▶ **WHAT IS EXPECTED**:
All records must be restated word for word.

---------- INFORMATION ----------

Calculated properties

PbGeSi₁₄ (space group P4̄2m); DFT (LDA); energy of formation 0.08 eV/atom
PbCaTi₂O₆ (space group I4̄2m); DFT-PBE; lowest optical phonon at the zone centre (negative if imaginary) -162.5 cm⁻¹
Mg2PBr (space group R3m); SevenNet-0+D3(BJ) (machine-learned potential); lowest optical phonon at the zone centre (negative if imaginary) 42.40 cm⁻¹
Ba₂ZrSnO₆ (space group P4/mmm), +2.4% biaxial strain parallel to (001); HSE06@PBE; calculated smallest direct gap 3.734 eV; vs lab value: unstrained BaZr0.5Sn0.5O3 (alloy, Pm-3m): band gap = 4.2 eV (UV-vis diffuse reflectance at room temperature)
WRuO₄ (space group P6̄m2); DFT-PBE; net moment 0.13 μB/atom
WTaS2Se2 (space group P-6m2); PBE+D3(BJ); volume 19.3 Å³/atom
Ti₂RhAl (space group P4/mmm); LAK; density of states within about 0.2 eV of the Fermi level 0.935 states/eV per atom; mean Fermi velocity 3.491 10⁵ m/s
La₃Y₃TaNbO₁₄ (space group P1), -1.6% biaxial strain parallel to (001); DFT-PBEsol; longest distance from O to its first shell of neighbours 2.436 Å; strain normal to the (001) plane 1.000 %
CdSnSe2 (space group P4mm); SevenNet-0 (machine-learned potential) (remark: doubtful: it includes the strain energy of another functional's geometry); energy of formation -0.32 eV/atom
ordered MoS₁.₅Se₀.₅ (space group P3m1), -0.5% [112̄0] uniaxial strain; HSE06@PBE; calculated band gap 1.17 eV; vs lab value: MoS1.5Se0.5 (alloy, P63/mmc): optical gap = 1.79 eV (1 layer, photoluminescence)
ZnHgSSe (space group Pmm2); DFT-r2SCAN; longest distance from Zn to its first shell of neighbours 2.457 Å
Nb₂AlCN₂ (space group I4mm); DFT-r2SCAN; density of states within about 0.2 eV of the Fermi level 0.267 states/eV per atom
TaMo₅N₆ (space group Cm); PW91; density of states within about 0.4 eV of the Fermi level 0.517 states/eV per atom
Ca2Co2O5 (space group Pbam); DFT-r2SCAN; energy of formation -2.08 eV/atom
plumbous bromide (space group Cmce); LAK; calculated band gap 3.06 eV; vs lab value: PbBr2 (Pnma): optical gap = 3.97 eV (8 K, polarized reflectance)
EuCdZnP₂ (space group P3m1), +3% biaxial strain parallel to (112̄0); DFT-r2SCAN; net moment 1.40 μB/atom
TiNiSi2 (space group P4/mmm); SevenNet-l3i5 (machine-learned potential); volume 12.9 Å³/atom
W2Ta (space group P-3m1); DFT-PBE; density of states within about 0.2 eV of the Fermi level 0.450 states/eV per atom; mean Fermi velocity 7.145 10⁵ m/s
Ge₂Au₂Te₅ (space group P3̄m1); DFT (LDA); energy of formation -0.09 eV/atom
ordered Sn₀.₂Ge₀.₈S (space group R3m); PET-OMat-S (machine-learned potential) (remark: without LO-TO splitting); top optical phonon 281 cm-1
CaC2-type lutetium dicarbide (space group I4/mmm); optB88-vdW (remark: without LO-TO splitting); top optical phonon 1633 cm-1
copper(II) sulphide (space group P4₂/mmc); SevenNet-0 (machine-learned potential); energy of formation -0.10 eV/atom; vs lab value: CuS (hexagonal, P63/mmc): formation enthalpy = -53 kJ/mol
BaSb₂ (space group Pa3̄); PET-OMat-S (machine-learned potential); volume 47.6 Å³/atom; vs lab value: BaSb2 (P21/m): volume = 35.13 Å³/atom (diffraction)
ordered Si₀.₅Ge₀.₂Sn₀.₃ (space group R3m), at 6 GPa; DFT (LDA); volume 21.9 Å³/atom
TiNbMo₂ (space group Imm2), -2.25% biaxial strain parallel to (001); SevenNet-0 (machine-learned potential); volume 16.4 Å³/atom
α-caustic soda; DFT-PBE (remark: doubtful); hole mass (harmonic mean over directions) 1.483 m_e
Ca₄PBiO (space group I4mm), +1% biaxial strain parallel to (100); DFT-PBE; lattice constant c 16.50 Å; density 3.928 g/cm³; mean distance to the nearest neighbour 2.611 Å; shortest distance from P to its first shell of neighbours 2.904 Å; longest distance from P to its first shell of neighbours 3.716 Å; strain normal to the (100) plane -0.519 %
CsCu₃S₂ (space group P3̄m1), -4.5% [11̄00] uniaxial strain; DFT-PBE; lowest optical phonon at the zone centre (negative if imaginary) 49.96 cm⁻¹; mean electronic relative permittivity 4.832; long-wavelength refractive index (mean over directions) 2.198
MgSc (space group Pm3̄m); rev-vdW-DF2; volume 22.8 Å³/atom
SbGa₃P₄ (space group R3m); LAK; density of states within about 0.2 eV of the Fermi level 0.275 states/eV per atom
ZnGa2Se4 (space group I-4), on the lattice of ZnIn2Se4; HSE06@PBE; calculated band gap 1.76 eV; vs lab value: unstrained ZnGa2Se4 (defect chalcopyrite, I-4): band gap = 2.2 eV (298 K, approximate)
ordered Al₀.₅Ga₀.₅N (space group P3m1); PET-MAD-S 1.6 (machine-learned potential); elastic constant C44 102.7 GPa; Poisson's ratio (Hill average) 0.248; Vickers hardness (empirical estimate) 17.80 GPa; longitudinal speed of sound in a polycrystal 8.611 km/s; transverse speed of sound in a polycrystal 4.982 km/s; elastic Debye temperature 742.5 K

----------

▶ **EXERCISE OUTPUT**:
Calculated properties

PbGeSi₁₄ (space group P4̄2m); DFT (LDA); energy of formation 0.08 eV/atom
PbCaTi₂O₆ (space group I4̄2m); DFT-PBE; lowest optical phonon at the zone centre (negative if imaginary) -162.5 cm⁻¹
Mg2PBr (space group R3m); SevenNet-0+D3(BJ) (machine-learned potential); lowest optical phonon at the zone centre (negative if imaginary) 42.40 cm⁻¹
Ba₂ZrSnO₆ (space group P4/mmm), +2.4% biaxial strain parallel to (001); HSE06@PBE; calculated smallest direct gap 3.734 eV; vs lab value: unstrained BaZr0.5Sn0.5O3 (alloy, Pm-3m): band gap = 4.2 eV (UV-vis diffuse reflectance at room temperature)
WRuO₄ (space group P6̄m2); DFT-PBE; net moment 0.13 μB/atom
WTaS2Se2 (space group P-6m2); PBE+D3(BJ); volume 19.3 Å³/atom
Ti₂RhAl (space group P4/mmm); LAK; density of states within about 0.2 eV of the Fermi level 0.935 states/eV per atom; mean Fermi velocity 3.491 10⁵ m/s
La₃Y₃TaNbO₁₄ (space group P1), -1.6% biaxial strain parallel to (001); DFT-PBEsol; longest distance from O to its first shell of neighbours 2.436 Å; strain normal to the (001) plane 1.000 %
CdSnSe2 (space group P4mm); SevenNet-0 (machine-learned potential) (remark: doubtful: it includes the strain energy of another functional's geometry); energy of formation -0.32 eV/atom
ordered MoS₁.₅Se₀.₅ (space group P3m1), -0.5% [112̄0] uniaxial strain; HSE06@PBE; calculated band gap 1.17 eV; vs lab value: MoS1.5Se0.5 (alloy, P63/mmc): optical gap = 1.79 eV (1 layer, photoluminescence)
ZnHgSSe (space group Pmm2); DFT-r2SCAN; longest distance from Zn to its first shell of neighbours 2.457 Å
Nb₂AlCN₂ (space group I4mm); DFT-r2SCAN; density of states within about 0.2 eV of the Fermi level 0.267 states/eV per atom
TaMo₅N₆ (space group Cm); PW91; density of states within about 0.4 eV of the Fermi level 0.517 states/eV per atom
Ca2Co2O5 (space group Pbam); DFT-r2SCAN; energy of formation -2.08 eV/atom
plumbous bromide (space group Cmce); LAK; calculated band gap 3.06 eV; vs lab value: PbBr2 (Pnma): optical gap = 3.97 eV (8 K, polarized reflectance)
EuCdZnP₂ (space group P3m1), +3% biaxial strain parallel to (112̄0); DFT-r2SCAN; net moment 1.40 μB/atom
TiNiSi2 (space group P4/mmm); SevenNet-l3i5 (machine-learned potential); volume 12.9 Å³/atom
W2Ta (space group P-3m1); DFT-PBE; density of states within about 0.2 eV of the Fermi level 0.450 states/eV per atom; mean Fermi velocity 7.145 10⁵ m/s
Ge₂Au₂Te₅ (space group P3̄m1); DFT (LDA); energy of formation -0.09 eV/atom
ordered Sn₀.₂Ge₀.₈S (space group R3m); PET-OMat-S (machine-learned potential) (remark: without LO-TO splitting); top optical phonon 281 cm-1
CaC2-type lutetium dicarbide (space group I4/mmm); optB88-vdW (remark: without LO-TO splitting); top optical phonon 1633 cm-1
copper(II) sulphide (space group P4₂/mmc); SevenNet-0 (machine-learned potential); energy of formation -0.10 eV/atom; vs lab value: CuS (hexagonal, P63/mmc): formation enthalpy = -53 kJ/mol
BaSb₂ (space group Pa3̄); PET-OMat-S (machine-learned potential); volume 47.6 Å³/atom; vs lab value: BaSb2 (P21/m): volume = 35.13 Å³/atom (diffraction)
ordered Si₀.₅Ge₀.₂Sn₀.₃ (space group R3m), at 6 GPa; DFT (LDA); volume 21.9 Å³/atom
TiNbMo₂ (space group Imm2), -2.25% biaxial strain parallel to (001); SevenNet-0 (machine-learned potential); volume 16.4 Å³/atom
α-caustic soda; DFT-PBE (remark: doubtful); hole mass (harmonic mean over directions) 1.483 m_e
Ca₄PBiO (space group I4mm), +1% biaxial strain parallel to (100); DFT-PBE; lattice constant c 16.50 Å; density 3.928 g/cm³; mean distance to the nearest neighbour 2.611 Å; shortest distance from P to its first shell of neighbours 2.904 Å; longest distance from P to its first shell of neighbours 3.716 Å; strain normal to the (100) plane -0.519 %
CsCu₃S₂ (space group P3̄m1), -4.5% [11̄00] uniaxial strain; DFT-PBE; lowest optical phonon at the zone centre (negative if imaginary) 49.96 cm⁻¹; mean electronic relative permittivity 4.832; long-wavelength refractive index (mean over directions) 2.198
MgSc (space group Pm3̄m); rev-vdW-DF2; volume 22.8 Å³/atom
SbGa₃P₄ (space group R3m); LAK; density of states within about 0.2 eV of the Fermi level 0.275 states/eV per atom
ZnGa2Se4 (space group I-4), on the lattice of ZnIn2Se4; HSE06@PBE; calculated band gap 1.76 eV; vs lab value: unstrained ZnGa2Se4 (defect chalcopyrite, I-4): band gap = 2.2 eV (298 K, approximate)
ordered Al₀.₅Ga₀.₅N (space group P3m1); PET-MAD-S 1.6 (machine-learned potential); elastic constant C44 102.7 GPa; Poisson's ratio (Hill average) 0.248; Vickers hardness (empirical estimate) 17.80 GPa; longitudinal speed of sound in a polycrystal 8.611 km/s; transverse speed of sound in a polycrystal 4.982 km/s; elastic Debye temperature 742.5 K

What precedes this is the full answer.